The first execution of soldiers of the Polish underground took place on 15 November 1944. Three soldiers of the Home Army (AK – https://dignitynews.eu/pl/armia-krajowa-ak-byla-fenomenem-w-okupowanej-przez-niemcow-europie/ ) Stanisław Siwiec, Tadeusz Gadzała and Franciszek Benesz were executed there.
Siwiec was born on 9 May 1913 in Wąwolnica and graduated from a secondary school in Puławy. Before the outbreak of World War II, he studied law at the Catholic University of Lublin. During the German occupation, he was a soldier of the Home Army (AK), and the head of a cell which published underground press and publications.
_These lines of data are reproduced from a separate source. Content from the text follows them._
Relaxed structures from a DFT study of the etch step (*N)SnF3 + H2O(g) → *NH + SnF3(OH)(g) (H2O breaking the last Sn-N back bond; once the site has reacted with 2 HF; Sn in place of the reacting Si atom; the site also has a dative bond to *NH; the site also has a dative bond to *NH2) on β-Si3N4(0001) with 6.0 NH2 and 6.0 NH per nm²

They can include metastable forms, forms that only their symmetry keeps from distorting, and reference structures, such as a clean host or a free molecule. Many lattices were held, and may come from another functional. Learned potentials proposed many of the starting structures, and made any amorphous part.

A slab (3 F, 47 H, 68 N, 1 O, 44 Si and 1 Sn atoms), relaxed in r2SCAN+rVV10 with the first 60 atoms held:
164
Lattice="13.1581 0 0 -6.5791 11.3953 0 0 0 25" pbc="T T F"
H 10.907 0.976 6
H 6.859 1.361 6
H 1.971 1.461 6
H 4.328 4.775 6
H 0.28 5.159 6
H 8.55 5.26 6
H -2.251 8.573 6
H 6.859 8.958 6
H 1.971 9.058 6
H 4.546 1.866 6.36
H -0.657 2.727 6.36
H 9.269 3.005 6.359
H -2.033 5.664 6.36
H 5.922 6.525 6.36
H 2.689 6.803 6.359
H 4.546 9.463 6.36
H -0.657 10.323 6.36
H -3.89 10.602 6.359
N 8.772 0 7.197
Si 10.487 0.212 7.197
Si 7.731 1.379 7.197
Si 1.52 2.207 7.197
N -0.203 2.392 7.197
N 4.609 2.426 7.197
N 8.752 2.779 7.197
N 2.193 3.798 7.197
Si 3.908 4.011 7.197
Si 1.152 5.177 7.197
Si 8.099 6.006 7.197
N -1.97 6.225 7.197
N 6.376 6.191 7.197
N 2.173 6.577 7.197
N -4.386 7.597 7.197
Si -2.672 7.809 7.197
Si 7.731 8.975 7.197
Si 1.52 9.804 7.197
N -0.203 9.989 7.197
N 4.609 10.023 7.197
N -4.406 10.375 7.197
N 4.386 0 8.649
N 10.985 1.02 8.649
N 1.97 1.372 8.649
N 6.783 1.406 8.649
Si 5.059 1.591 8.649
Si -1.152 2.42 8.649
Si 9.251 3.586 8.649
N -2.193 3.799 8.649
N 4.406 4.818 8.649
N 0.203 5.205 8.649
N 8.549 5.171 8.649
Si -1.52 5.389 8.649
Si 5.427 6.218 8.649
Si 2.672 7.384 8.649
N 4.386 7.597 8.649
N -2.173 8.617 8.649
N 1.97 8.969 8.649
N 6.782 9.003 8.649
Si 5.059 9.188 8.649
Si -1.152 10.017 8.649
Si -3.908 11.183 8.649
N 8.783 0.002 10.128
Si 10.501 0.199 10.11
Si 7.742 1.384 10.097
Si 1.496 2.217 10.109
N -0.231 2.401 10.127
N 4.601 2.41 10.089
N 8.754 2.788 10.087
Si 3.918 4.006 10.111
Si 1.156 5.185 10.115
Si 8.075 6.009 10.097
N -1.946 6.234 10.078
N 6.355 6.193 10.089
N 2.179 6.585 10.093
N 8.774 7.587 10.115
Si -2.667 7.807 10.1
Si 7.738 8.964 10.096
Si 1.511 9.806 10.102
N -0.211 9.994 10.088
N 4.631 10.018 10.095
N -4.37 10.349 10.082
N 2.195 3.78 10.157
N 6.808 1.426 11.547
Si -1.257 2.473 11.534
Si 9.203 3.627 11.536
N 8.492 5.181 11.548
Si -1.505 5.423 11.538
N -2.179 8.616 11.544
N 6.805 9.016 11.548
Si -3.832 11.091 11.55
N 4.416 0.023 11.615
H 0.858 0.711 11.622
N 11.009 1.001 11.585
N 1.764 1.206 11.583
Si 5.097 1.612 11.55
N 10.909 3.858 11.562
N 4.397 4.81 11.555
N 0.216 5.193 11.57
Si 5.41 6.204 11.556
Si 2.676 7.409 11.55
N 4.392 7.601 11.626
N 1.952 8.977 11.55
Si 5.089 9.178 11.553
Si -1.151 10.001 11.55
N 4.565 2.478 12.902
N 8.75 2.729 12.914
N 6.415 6.221 12.931
N -2.024 6.279 12.904
N 2.188 6.554 12.935
N -0.158 10.01 12.931
N 4.567 10.037 12.925
N -4.319 10.235 12.916
Si 10.458 0.185 13.044
Si 7.722 1.368 13.02
Si 8.102 6.008 13.019
Si -2.698 7.844 13.034
Si 7.729 8.945 13.027
Si 1.534 9.796 13.024
N -0.48 2.619 13.111
Si 3.903 4.049 13.053
Si 1.164 5.199 13.052
N 8.764 7.582 13.14
N 8.755 0 13.155
N 2.209 3.859 13.268
H -0.552 3.585 13.481
H -2.37 5.651 13.627
H 2.94 6.514 13.625
H 6.044 6.85 13.642
H -0.525 10.641 13.642
H 4.29 1.841 13.651
H 9.353 2.928 13.704
H 4.254 9.402 13.657
Sn 1.466 2.029 13.783
H -1.124 2.103 13.756
H -4.069 10.714 13.776
F 0.431 0.365 14.146
N 6.746 1.325 14.431
N 4.39 4.923 14.44
N 0.095 5.178 14.397
N 8.655 5.176 14.43
N 6.747 8.89 14.436
N 2.093 8.991 14.435
N 10.943 0.966 14.509
H -0.539 5.955 14.515
N -2.172 8.491 14.532
F 3.008 1.028 14.551
H 6.084 2.06 14.633
H 5.363 5.109 14.623
H 1.796 8.045 14.626
H -1.19 8.727 14.59
H 8.174 4.333 14.712
H 6.271 9.755 14.658
H 11.81 0.659 14.94
H -2.717 9.228 14.958
H 10.228 1.158 15.195
H 8.817 5.78 15.226
H 7.256 8.564 15.25
H 7.153 0.937 15.27
H 3.837 4.787 15.283
H 0.53 4.909 15.274
H 2.141 9.548 15.277
F 0.957 2.572 15.644
H 1.893 3.731 16.38
O 2.344 4.559 16.657
H 2.314 4.554 17.617

A slab (3 F, 47 H, 68 N, 1 O, 44 Si and 1 Sn atoms), relaxed in r2SCAN+rVV10 with the first 60 atoms held:
164
Lattice="13.1581 0 0 -6.5791 11.3953 0 0 0 25" pbc="T T F"
H 10.907 0.976 6
H 6.859 1.361 6
H 1.971 1.461 6
H 4.328 4.775 6
H 0.28 5.159 6
H 8.55 5.26 6
H -2.251 8.573 6
H 6.859 8.958 6
H 1.971 9.058 6
H 4.546 1.866 6.36
H -0.657 2.727 6.36
H 9.269 3.005 6.359
H -2.033 5.664 6.36
H 5.922 6.525 6.36
H 2.689 6.803 6.359
H 4.546 9.463 6.36
H -0.657 10.323 6.36
H -3.89 10.602 6.359
N 8.772 0 7.197
Si 10.487 0.212 7.197
Si 7.731 1.379 7.197
Si 1.52 2.207 7.197
N -0.203 2.392 7.197
N 4.609 2.426 7.197
N 8.752 2.779 7.197
N 2.193 3.798 7.197
Si 3.908 4.011 7.197
Si 1.152 5.177 7.197
Si 8.099 6.006 7.197
N -1.97 6.225 7.197
N 6.376 6.191 7.197
N 2.173 6.577 7.197
N -4.386 7.597 7.197
Si -2.672 7.809 7.197
Si 7.731 8.975 7.197
Si 1.52 9.804 7.197
N -0.203 9.989 7.197
N 4.609 10.023 7.197
N -4.406 10.375 7.197
N 4.386 0 8.649
N 10.985 1.02 8.649
N 1.97 1.372 8.649
N 6.783 1.406 8.649
Si 5.059 1.591 8.649
Si -1.152 2.42 8.649
Si 9.251 3.586 8.649
N -2.193 3.799 8.649
N 4.406 4.818 8.649
N 0.203 5.205 8.649
N 8.549 5.171 8.649
Si -1.52 5.389 8.649
Si 5.427 6.218 8.649
Si 2.672 7.384 8.649
N 4.386 7.597 8.649
N -2.173 8.617 8.649
N 1.97 8.969 8.649
N 6.782 9.003 8.649
Si 5.059 9.188 8.649
Si -1.152 10.017 8.649
Si -3.908 11.183 8.649
N 8.778 0.011 10.128
Si 10.499 0.203 10.109
Si 7.736 1.394 10.1
Si 1.513 2.204 10.101
N -0.216 2.399 10.115
N 4.629 2.426 10.084
N 8.766 2.789 10.095
Si 3.918 4.002 10.112
Si 1.161 5.188 10.116
Si 8.081 6.001 10.1
N -1.945 6.218 10.091
N 6.354 6.17 10.095
N 2.174 6.593 10.094
N 8.772 7.583 10.11
Si -2.67 7.8 10.1
Si 7.739 8.971 10.096
Si 1.505 9.817 10.096
N -0.217 9.989 10.092
N 4.623 10.018 10.093
N -4.395 10.367 10.089
N 2.195 3.797 10.184
N 1.995 1.335 11.474
N 6.788 1.431 11.549
Si 5.067 1.58 11.536
N 8.53 5.172 11.55
Si 2.685 7.436 11.526
N -2.188 8.604 11.547
N 1.96 8.993 11.542
N 6.795 8.973 11.538
Si 5.093 9.187 11.547
N 11.008 0.99 11.589
Si -1.172 2.403 11.556
Si 9.242 3.606 11.551
N -2.189 3.802 11.631
N 4.376 4.821 11.579
N 0.228 5.194 11.595
Si -1.51 5.397 11.551
Si 5.414 6.217 11.556
N 4.395 7.608 11.622
Si -1.167 9.994 11.555
Si -3.901 11.16 11.554
N -2.182 11.388 11.638
H 2.382 1.952 12.179
N 4.479 2.458 12.875
N 8.743 2.72 12.924
N 6.419 6.211 12.932
N -2.043 6.267 12.905
N 2.195 6.593 12.91
N -0.164 9.983 12.935
N 4.587 10.044 12.932
N -4.447 10.318 12.924
Si 10.443 0.178 13.04
Si 7.706 1.361 13.016
Si 8.116 6.012 13.012
Si -2.707 7.841 13.03
Si 7.707 8.959 13.021
Si 1.527 9.791 13.022
Si 3.948 4.051 13.068
Si 1.1 5.33 13.09
N 8.754 7.598 13.137
N 2.163 11.39 13.145
N -0.373 2.501 13.177
H -0.546 3.478 13.437
H 4.115 1.823 13.587
N 2.178 3.971 13.585
H -2.384 5.646 13.637
H 6.077 6.879 13.626
H -0.523 10.632 13.635
H 9.351 2.901 13.714
H 2.875 6.665 13.662
H 4.308 9.404 13.673
H -1.13 2.039 13.761
H -4.248 10.831 13.777
F 2.781 1.084 14.366
N 6.71 1.311 14.413
N 8.664 5.188 14.429
N 6.732 8.881 14.442
N 2.085 8.995 14.444
N 10.928 0.955 14.499
H 2.344 4.333 14.541
N 4.494 4.856 14.484
H 5.476 5.088 14.531
N 0.197 5.525 14.514
H -0.543 6.214 14.503
N -2.193 8.503 14.523
H 6.017 2.023 14.59
H -1.228 8.805 14.569
H 8.204 4.331 14.702
H 1.691 8.102 14.709
H 6.274 9.744 14.706
Sn 1.21 2.233 14.753
H -2.783 9.207 14.947
H 11.755 0.64 15.003
H 10.228 1.298 15.138
H -0.006 4.784 15.182
H 8.813 5.788 15.23
H 7.261 8.54 15.238
F 0.406 0.503 15.266
H 7.109 0.945 15.266
H 2.19 9.596 15.251
H 4.163 4.449 15.356
F -0.299 3.099 15.765
O 2.363 3.027 16.195
H 1.79 3.316 16.914

A slab (3 F, 47 H, 68 N, 1 O, 44 Si and 1 Sn atoms), relaxed in r2SCAN+rVV10 with the first 60 atoms held:
164
Lattice="13.1581 0 0 -6.5791 11.3953 0 0 0 25" pbc="T T F"
H 10.907 0.976 6
H 6.859 1.361 6
H 1.971 1.461 6
H 4.328 4.775 6
H 0.28 5.159 6
H 8.55 5.26 6
H -2.251 8.573 6
H 6.859 8.958 6
H 1.971 9.058 6
H 4.546 1.866 6.36
H -0.657 2.727 6.36
H 9.269 3.005 6.359
H -2.033 5.664 6.36
H 5.922 6.525 6.36
H 2.689 6.803 6.359
H 4.546 9.463 6.36
H -0.657 10.323 6.36
H -3.89 10.602 6.359
N 8.772 0 7.197
Si 10.487 0.212 7.197
Si 7.731 1.379 7.197
Si 1.52 2.207 7.197
N -0.203 2.392 7.197
N 4.609 2.426 7.197
N 8.752 2.779 7.197
N 2.193 3.798 7.197
Si 3.908 4.011 7.197
Si 1.152 5.177 7.197
Si 8.099 6.006 7.197
N -1.97 6.225 7.197
N 6.376 6.191 7.197
N 2.173 6.577 7.197
N -4.386 7.597 7.197
Si -2.672 7.809 7.197
Si 7.731 8.975 7.197
Si 1.52 9.804 7.197
N -0.203 9.989 7.197
N 4.609 10.023 7.197
N -4.406 10.375 7.197
N 4.386 0 8.649
N 10.985 1.02 8.649
N 1.97 1.372 8.649
N 6.783 1.406 8.649
Si 5.059 1.591 8.649
Si -1.152 2.42 8.649
Si 9.251 3.586 8.649
N -2.193 3.799 8.649
N 4.406 4.818 8.649
N 0.203 5.205 8.649
N 8.549 5.171 8.649
Si -1.52 5.389 8.649
Si 5.427 6.218 8.649
Si 2.672 7.384 8.649
N 4.386 7.597 8.649
N -2.173 8.617 8.649
N 1.97 8.969 8.649
N 6.782 9.003 8.649
Si 5.059 9.188 8.649
Si -1.152 10.017 8.649
Si -3.908 11.183 8.649
N 8.769 0.012 10.122
Si 10.486 0.198 10.091
Si 7.736 1.403 10.102
Si 1.513 2.212 10.09
N -0.224 2.385 10.112
N 4.629 2.422 10.092
N 8.772 2.795 10.104
N 2.19 3.8 10.15
Si 3.912 4.001 10.107
Si 1.159 5.193 10.119
Si 8.083 5.997 10.106
N -1.946 6.212 10.1
N 6.357 6.167 10.093
N 2.177 6.596 10.088
N 8.772 7.581 10.104
Si -2.671 7.793 10.102
Si 7.743 8.969 10.096
Si 1.5 9.816 10.094
N -0.221 9.986 10.096
N 4.623 10.021 10.092
N -4.386 10.367 10.098
N 2.034 1.35 11.46
Si -1.198 2.408 11.547
Si 2.691 7.435 11.519
N 1.961 8.994 11.537
N 6.804 8.986 11.54
Si 5.103 9.176 11.538
N 10.972 0.999 11.574
N 6.794 1.443 11.559
Si 5.069 1.584 11.55
Si 9.251 3.618 11.566
N 4.376 4.806 11.569
N 0.239 5.214 11.597
N 8.536 5.179 11.564
Si -1.484 5.398 11.566
Si 5.411 6.2 11.55
N 4.402 7.605 11.607
N -2.199 8.603 11.555
Si -1.17 9.983 11.557
Si -3.888 11.17 11.556
N -2.171 11.385 11.65
N -2.176 3.804 11.654
H 2.371 1.995 12.173
H 0.331 1.328 12.845
N 4.497 2.455 12.912
N 8.784 2.71 12.942
H 0.646 2.889 12.936
N 6.417 6.204 12.917
N -2.016 6.259 12.926
N 2.212 6.612 12.904
N -0.175 9.967 12.941
N 4.587 10.046 12.917
Si 10.404 0.152 12.965
Si 7.714 1.375 13.02
N -0.152 2.226 12.984
Si 8.109 6.032 13.034
Si -2.693 7.821 13.043
Si 7.716 8.975 13.03
Si 1.511 9.768 13.019
N -4.477 10.391 12.962
Si 3.892 4.056 13.057
Si 1.146 5.313 13.098
N -4.393 7.62 13.109
O -8.402 -0.004 -3.58
O -8.783 -6.224 -3.523
O -3.383 -3.077 -3.542
Ti -5.289 -6.095 -2.971
Sb -10.262 -3.006 -2.675
Ti -2.506 -1.521 -2.701
Ti -7.614 -1.495 -2.581
Sb -7.898 -7.603 -2.487
Sb -13.037 -7.525 -2.457
Sb -5.081 -3.089 -2.544
Ti -10.46 -6.049 -2.414
O -12.185 -6.067 -1.452
O -1.921 -0.014 -1.468
O -12.309 -9.032 -1.43
O -9.535 -7.411 -1.403
O -4.372 -7.434 -1.425
O -6.779 -6.171 -1.396
O -9.852 -4.522 -1.431
O -6.657 -2.844 -1.429
O -11.739 -2.551 -1.432
O -3.96 -1.974 -1.367
O -9.139 -1.933 -1.416
O -4.535 -4.806 -1.333
Sb -5.202 -6.166 -0.059
La -10.493 -0.66 -0.06
La -2.402 -4.004 -0.041

Sb in place of one La atom (La7O48Sb9Ti8, charge +2), loosely relaxed in r2SCAN:
72
Lattice="0 0 -10.3734 -5.2254 -9.0507 0 -10.4508 0 0" pbc="T T T"
La -7.696 -4.427 -10.366
La -2.794 -4.42 -10.366
La -5.246 -0.2 -10.372
Sb -0.029 -0.002 -10.368
O -6.082 -7.576 -9.085
O -0.891 -1.47 -9.078
O -8.783 -0.012 -9.085
O -11.424 -7.434 -8.955
O -8.785 -6.16 -8.951
O -11.203 -4.517 -8.952
O -8.565 -9.033 -8.903
O -3.568 -6.176 -8.899
O -5.776 -4.543 -8.863
O -8.831 -2.887 -8.898
O -3.666 -2.704 -8.867
O -6.312 -1.792 -8.863
Sb -13.107 -7.605 -7.934
Sb -7.792 -7.529 -7.929
Ti -10.471 -6.037 -7.926
Sb -10.518 -2.974 -7.923
Ti -5.121 -5.983 -7.723
Sb -5.251 -3.012 -7.709
Ti -7.891 -1.638 -7.726
Ti -2.728 -1.423 -7.732
O -6.804 -6.221 -6.84
O -1.702 -2.778 -6.844
O -7.248 -0.067 -6.843
O -7.186 -9.008 -6.73
O -14.685 -7.386 -6.727
O -9.404 -7.255 -6.745
O -12.054 -6.358 -6.743
O -9.953 -4.509 -6.741
O -4.466 -4.523 -6.658
O -6.949 -2.938 -6.658
O -9.543 -1.709 -6.722
O -4.33 -1.581 -6.662
La -5.245 -9.038 -5.18
La -10.487 -8.754 -5.187
La -12.824 -4.684 -5.178
La -8.109 -4.675 -5.182
O -6.031 -4.534 -3.692
O -3.549 -2.945 -3.707
O -6.162 -1.585 -3.702
O -13.743 -9.004 -3.642
O -6.262 -7.386 -3.633
O -11.537 -7.237 -3.623
O -8.885 -6.34 -3.612
O -10.988 -4.497 -3.62
O -11.404 -1.699 -3.639
O -3.69 -6.218 -3.522
O -8.795 -2.764 -3.516
O -3.261 -0.064 -3.521
Sb -5.248 -3.021 -2.652
Ti -5.367 -6.001 -2.613
Ti -2.612 -1.638 -2.648
Ti -7.758 -1.419 -2.632
Sb -7.844 -7.605 -2.434
Sb -13.145 -7.526 -2.439
Ti -10.471 -6.027 -2.43
Sb -10.428 -2.962 -2.437
O -12.375 -9.028 -1.463
O -6.925 -6.189 -1.453
O -4.717 -4.548 -1.493
O -1.667 -2.883 -1.469
O -6.831 -2.706 -1.493
O -4.183 -1.803 -1.5
O -9.525 -7.43 -1.411
O -12.16 -6.156 -1.41
O -9.743 -4.506 -1.408
O -4.414 -7.571 -1.288
O -9.616 -1.456 -1.281
O -1.721 -0.014 -1.281

Sb in place of one La atom (La7O48Sb9Ti8, charge +1, atomic moments summing to 0.9 μB), relaxed in r2SCAN:
72
Lattice="0 0 -10.3734 -5.2254 -9.0507 0 -10.4508 0 0" pbc="T T T"
Sb -5.253 -9.049 -10.366
La -7.721 -4.447 -10.367
La -2.777 -4.44 -10.368
La -5.241 -0.162 -10.367
O -6.122 -7.463 -8.979
O -0.959 -1.552 -8.98
O -8.665 -0.035 -8.98
O -8.544 -9.018 -8.895
O -11.413 -7.423 -8.92
O -14.019 -6.205 -8.895
O -8.8 -6.153 -8.917
O -11.205 -4.528 -8.921
O -5.791 -4.54 -8.878
O -8.85 -2.875 -8.898
O -3.653 -2.724 -8.874
O -6.294 -1.777 -8.874
Sb -13.086 -7.593 -7.87
Sb -7.815 -7.516 -7.864
Ti -10.472 -6.036 -7.895
Sb -10.518 -2.994 -7.868
Ti -5.162 -6.02 -7.764
Ti -7.895 -1.587 -7.771
Ti -2.689 -1.438 -7.76
Sb -5.248 -3.014 -7.717
O -6.823 -6.195 -6.781
O -1.707 -2.795 -6.783
O -7.219 -0.063 -6.782
O -7.196 -9.017 -6.705
O -14.691 -7.374 -6.705
O -9.432 -7.278 -6.719
O -12.065 -6.322 -6.717
O -9.923 -4.516 -6.719
O -4.489 -4.532 -6.679
O -6.941 -2.916 -6.679
O -9.524 -1.717 -6.702
O -4.313 -1.602 -6.674
La -5.241 -9.05 -5.184
La -10.482 -8.846 -5.182
La -12.904 -4.634 -5.181
La -8.039 -4.619 -5.18
O -13.735 -9.014 -3.659
O -6.253 -7.379 -3.657
O -6.006 -4.534 -3.687
O -3.556 -2.916 -3.687
O -11.42 -1.705 -3.657
O -6.182 -1.603 -3.684
O -11.513 -7.267 -3.641
O -8.876 -6.309 -3.64
O -3.672 -6.198 -3.581
O -11.023 -4.509 -3.644
O -8.792 -2.788 -3.58
O -3.285 -0.061 -3.581
Ti -5.334 -6.023 -2.599
Sb -5.249 -3.019 -2.646
Ti -2.604 -1.589 -2.602
Ti -7.809 -1.439 -2.592
Sb -7.86 -7.593 -2.497
Sb -13.128 -7.514 -2.492
Ti -10.471 -6.03 -2.464
Sb -10.43 -2.989 -2.493
O -12.396 -9.019 -1.465
O -6.923 -6.21 -1.465
O -4.7 -4.545 -1.491
O -12.098 -2.874 -1.467
O -6.843 -2.731 -1.488
O -4.2 -1.786 -1.487
O -4.374 -7.466 -1.381
O -9.533 -7.421 -1.443
O -12.144 -6.152 -1.44
O -9.741 -4.523 -1.441
O -9.537 -1.547 -1.383
O -1.837 -0.036 -1.382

He was arrested by the communists on 9 October 1944. They accused him of being a member of the Home Army, possessing materials calling for the overthrow of the PKWN and harming Poland’s alliance with the Soviet Union. He underwent a brutal investigation, and the UB also detained his wife, who was at an advanced stage of pregnancy. He was sentenced to death; a few hours before his execution, he managed to write a secret message which was brought out by a confessing priest. In it, he wrote:
“My Sweet Wife and you, Dearest of the Best Mothers! My Lovely Mother – do not despair! God willed it! Love demands a sacrifice! I die for what man most deeply loves – for justice, goodness and beauty in the world”.